You've got to admire that title. Who can resist "Murder and Mayhem"? The program consists of suites from three thrillers of the mid Forties, the music reconstructed by John W. Morgan: from 1946 The Beast With Five Fingers (a favorite gothic chiller of mine growing up); from 1944 The Lodger (a Jack the Ripper yarn); and also from 1944 The Uninvited (an eerie ghost story). A famous writer of film music composed the score for each movie, the first by Max Steiner, the second by Hugo Friedhofer, and the last by Victor Young. Of the three works, though, it is by far Young's music for The Uninvited that is most memorable.

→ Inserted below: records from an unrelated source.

DFT results

At the transition-state theory on rev-vdW-DF2//r²SCAN+rVV10 level, HfCl4 adsorbed on a full inhibitor layer of hexafluoroacetylacetone (enol) (bound by Hhfac → C5HO2F6* + ½ H2; 2.0 per nm²), less one molecule per cell, on clean W(110) (1.48 nm² surface unit cell, gas-phase pressure of 10 Pa) (remark: not checked against measurements; with estimated vibrations) shows a log10(θ) at adsorption-desorption equilibrium for the intact molecule, 250 °C, reactions ignored of 0.0.
According to transition-state theory on ωB97M-V//r²SCAN+rVV10, Mo(C6H6)2 adsorbed on a full inhibitor layer of (dimethylamino)trimethylsilane (bound by SiMe3(NMe2) + H* → SiC3H9* + C2H7N; 2.8 per nm²), less one molecule per cell, on amorphous SiO2 surface bearing 4.1 OH groups per nm² (1.45 nm² surface unit cell, gas-phase pressure of 10 Pa) (remark: not checked against measurements; a structure isn't fully relaxed; one patch of a glass that a learned potential made; the slab has a lower form; with estimated vibrations) has a log10(θ) at adsorption-desorption equilibrium for the intact molecule, 250 °C, reactions ignored of -5.6.
According to transition-state theory on r²SCAN+rVV10, methoxo(methyl)bis(methylcyclopentadienyl)hafnium adsorbed on a full inhibitor layer of 3-hexyne (bound by hexyne → C6H9* + ½ H2; 3.2 per nm²) on bare Ru(0001) (1.57 nm² cell, gas at 10 Pa) (remark: not checked against measurements; with estimated vibrations) has a log10(θ) at adsorption-desorption equilibrium for the intact molecule, 250 °C, reactions ignored of -8.7.
At the transition-state theory on HSE06-D3(BJ)//r²SCAN+rVV10 level, tricarbonyl(trimethylenemethane)ruthenium adsorbed on a full inhibitor layer of butanoic acid (bound by nPrCOOH + NH2* → C4H7O2* + NH3; 4.3 per nm²), less one molecule per cell, on amorphous Si3N4 with 4.3×10¹⁴ cm⁻² NH2 and 4.3×10¹⁴ cm⁻² NH (1.16 nm² surface unit cell, gas-phase pressure of 10 Pa) (remark: not checked against measurements; one patch of a glass that a learned potential made; the slab has a lower form; with estimated vibrations) shows a log10(θ) at adsorption-desorption equilibrium for the intact molecule, 250 °C, reactions ignored of -8.6.
According to transition-state theory on rev-vdW-DF2//r²SCAN+rVV10, MoCl5 adsorbed on a full inhibitor layer of hexafluoroacetylacetone (enol) (bound by Hhfac + OH* → C5HO2F6* + H2O; 2.7 per nm²) on amorphous Al2O3 surface bearing 7.2 OH groups per nm² (1.11 nm² surface unit cell, gas-phase pressure of 10 Pa) (remark: not checked against measurements; one patch of a glass that a learned potential made; the slab has a lower form; with estimated vibrations) has a log10(θ) at adsorption-desorption equilibrium for the intact molecule, 400 °C, reactions ignored of -10.5.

First-principles data

Task: estimate the r2SCAN+rVV10 result for Au3Sn2Bi2 [C2/m, monoclinic].
Answer: elastic constant C11 122 GPa, elastic constant C12 59.9 GPa, elastic constant C13 58.9 GPa, elastic constant C22 95.6 GPa, elastic constant C23 56.1 GPa and elastic constant C33 85.7 GPa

Formula, Symmetry, Case, Functional, Substitution energy [eV]
monoclinic Ga7Au2Ca3, "C2/m, #12", "hafnium substitutional on calcium (16-fold site), 1 in 9", DFT-HSE06, 0.67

We ran r2SCAN+rVV10 on LiAgTe (Pnma) and found that its net magnetization is 0.0 Bohr magnetons per atom.
We ran r²SCAN on Li4TiGeO6 (#8) and found that its net magnetization is 0.0 Bohr magnetons per atom.
We ran r²SCAN on Cs4Pb3F10 (#7) and found that its net magnetization is 0.0 Bohr magnetons per atom.
We ran GGA-PBEsol on AuPbSb (#194) and found that its net magnetization is 0.0 Bohr magnetons per atom.
When K3InBr2Cl2 (#65) is calculated with r2SCAN+rVV10, the net magnetization is 0.0 Bohr magnetons per atom.
When Y4SnGe3O14 (#166) is calculated with r²SCAN, the net magnetization is 0.0 Bohr magnetons per atom.
We ran HSE on Pb2ThO4 (#123) and found that its net magnetization is 0.0 Bohr magnetons per atom.
We ran r²SCAN on LiBaIn2P3 (#194) and found that its net magnetization is 0.0 Bohr magnetons per atom.
We ran r2SCAN+rVV10 on chalcopyrite ZnSnSb2 and found that its net magnetization is 0.0 Bohr magnetons per atom.
When TlBrF4 (#14) is calculated with r2SCAN+rVV10, the net magnetization is 0.0 Bohr magnetons per atom.
When TiNb2CN2 (#164) is calculated with r²SCAN, the net magnetization is 0.0 Bohr magnetons per atom.
When Ca3TlN (Pm-3m) is calculated with r²SCAN, the net magnetization is 0.0 Bohr magnetons per atom.
When KSrCeNbO6 (F-43m) is calculated with r2SCAN+rVV10, the net magnetization is 0.0 Bohr magnetons per atom.
When ThHf (#62) is calculated with r²SCAN, the net magnetization is 0.0 Bohr magnetons per atom.
We ran r2SCAN+rVV10 on Sr2Ag2Te (#166) and found that its net magnetization is 0.0 Bohr magnetons per atom.
When KGeBrF2 (P21/m) is calculated with r²SCAN, the net magnetization is 0.0 Bohr magnetons per atom.
When ZnGeO3 (#160) is calculated with r²SCAN, the net magnetization is 0.0 Bohr magnetons per atom.
We ran r²SCAN on La2Mg3Al (#194) (remark: the magnetic order is undecided) and found that its net magnetization is 0.0 Bohr magnetons per atom.
When CsCd5Tl4 (#183) is calculated with r²SCAN, the net magnetization is 0.0 Bohr magnetons per atom.
When Ti2WGe2 (#26) is calculated with r²SCAN, the net magnetization is 0.0 Bohr magnetons per atom.
We ran r2SCAN+rVV10 on CoTeSeCl2 (#8) and found that its net magnetization is 0.1 Bohr magnetons per atom.
We ran r²SCAN on HoH (#131) (remark: 4f moments left out) and found that its net magnetization is 0.0 Bohr magnetons per atom.
We ran r2SCAN+rVV10 on ScInOBr2 (#59) and found that its net magnetization is 0.0 Bohr magnetons per atom.
We ran GGA-PBE on antiperovskite Fe4N and found that its net magnetization is 2.0 Bohr magnetons per atom. As measured, Fe4N (Pm-3m) has a saturation moment per atom of 1.78 μB (0 K, absolute saturation).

When Ca3SbN in Pm-3m (ion: N, by: vacancy, directions: 1) is calculated with a learned potential (on structures that it relaxed and DFT didn't), the migration barrier for N by vacancies along the easiest path, by a learned potential is 3.74 eV.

British director Lewis Allen made The Uninvited in 1944 from a novel by Dorothy Macardle. It stars Ray Milland and Ruth Hussey as a brother and sister who begin seeing and hearing strange things in the night when they unwittingly move into a haunted house on the coast of Cornwall. The movie ranks among the two or three best ghost stories ever filmed, no small thanks to its musical soundtrack. Fortunately, it's the longest suite on the disc, a little over twenty-four minutes, and it contains the most evocative tunes. Chief among them is one called "Stella By Starlight," a pseudo-Rachmaninov affair for piano and orchestra, later in the film heard on violin and orchestra, and a few years afterward recorded by the likes of Frank Sinatra and Harry James.
The Uninvited features mysterious-sounding mood music, descriptive scene accentuation, and good, old-fashioned Romanticism, all of it brought to life brilliantly by William Stromberg and his Moscow Symphony players, who have done this kind of thing so often it must be second-nature to them by now.
The sound, recorded by Marco Polo in 1999, is an improvement over their previous work. This album is from the same team I have reviewed before in film music, but the sonics this time are less disproportionately warm and round, more detailed, and more immediate. There is a small degree of hardness to the upper midrange, to be sure, but otherwise it is solid and clean. A lengthy and highly informative booklet insert completes the package.
Although I have to deem the whole project a success, I recommend The Uninvited in particular for repeat listening.